[tl;dr] I'm trying to write a fast code to evaluate quantum chemistry electron repulsion integrals in Julia, and would welcome help on how to improve the performance of the code I already have.
The fast codes currently in use generate code that is then compiled, using either C++ template metaprogramming [1] or using a common lisp script to write C code [2]. Codes written in modern languages like Python [3] are many times slower, and now typically just wrap one of the fast packages [1,2].
I think there's an opportunity to write a fast package in Julia that would also be readable and hackable. I've put together working code in the package MolecularIntegrals.jl [4], which is much faster than the pure python code. But it's still slower than Libint or Libcint.
Like I said, I have fairly decent Julia code in [5] (see the HGP.jl file). To make this code as fast as it is, I've read through and checked everything in the Julia Performance Tips page and @ChrisRackauckas 7 Julia Gotchas and How to Handle Them blog post.

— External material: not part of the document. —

Estimates for ideal, clean interfaces

estimated r2SCAN+rVV10 gives a CoGa3(111)/V2GaC(0001) junction a W_sep of 4.13 J m⁻².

I'd love to have advice on how improve the performance the code. The best algorithms in common use make use of recurrence relations [5] to generate integrals for higher angular momentum basis functions in terms of the lower angular momentum integrals, which are ultimate worked on in terms of incomplete error functions. These methods involve a certain amount of irregular memory access, which is one of the things that I believe has required the use of code generation in C/C++.
I believe there are still performance gains to be had, because the head to head timing of my code against those C/C++ libraries shows that the Julia code is still 5-10 times slower.
I have done a lot of profiling. A typical case is shown below:
Most of the time is taken by the
vrr
routine, and most of that time is taken computing the boys_array_gamma
function.
One of the things that puzzles me is that macros like @inbounds
and @avx
that people regularly use to speed code if anything slow down my code.
I've written some hand-optimized Julia code in the HGPgen.jl file that produces Julia files code that don't have any loops or conditionals. That code used to be much faster, but after the last round of performance improvements, especially using @code_warntype, the regular Julia code is now faster. But I'm keeping the generated code around since that approach is so important in the C/C++ integral libraries.
References [1] Libint: high-performance library for computing Gaussian integrals in quantum mechanics [2] General GTO integrals for quantum chemistry [3] PyQuante [4] MolecularIntegrals.jl [5] A method for two-electron Gaussian integral and integral derivative evaluation using recurrence relations. Martin Head-Gordon and John A. Pople. JCP, 89 (9), 5777, 1988.